Perceived contradiction in non-locality principle

In summary, the conversation discusses the behavior of polarisation-entangled photons A and B, measured by Alice and Bob using polarisation filters at different spatial angles. There is a correlation between the measurements, leading to the question of which filter the polarisation is aligned with and the role of relativity in determining causality. However, the order of events and relative motion do not affect the predictions, and the detection of the particles by the filters is what causes the collapse of the wave function.
  • #36
zonde said:
Predictions of theory does not change from which measurement is considered 'first'. Why do you want unambiguous definition of order of measurement?
If measurements are time-like separated there is unambiguous order of measurements but still if you would calculate later measurement first and earlier measurement second result will not change. So from the perspective of theory there is no need to establish order of measurements. Both will give equally valid result.

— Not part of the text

Computed values

PET-MAD-S 1.6 (machine-learned potential) run on In6As2SeS3 in C2, No. 5 finished: elastic-constant Debye temperature TD = 256.9 K
PBEsol run on Pb5S3Se2 in Immm finished: elastic-constant Debye temperature TD = 220.2 K
HISS run on Zr2InAl in P4/mmm finished: elastic-constant Debye temperature TD = 376.6 K
PET-MAD-S 1.6 (machine-learned potential) run on ScCu3AuSn in R3m, No. 160 finished: elastic-constant Debye temperature TD = 256.2 K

I get that. But this result is phrased in terms of a resulting wavefunction. This resulting wavefunction is, in my eyes, not unambiguously defined and therefore not real and academic. I'd rather speak in terms of correlation between measurement results than suggesting a wavefunction that is not really there. It like saying something is blue, but if you look at it differently it is red. Then, is it in fact blue or red? You may assert it is blue, but I am equally right if I assert it is red, or neither.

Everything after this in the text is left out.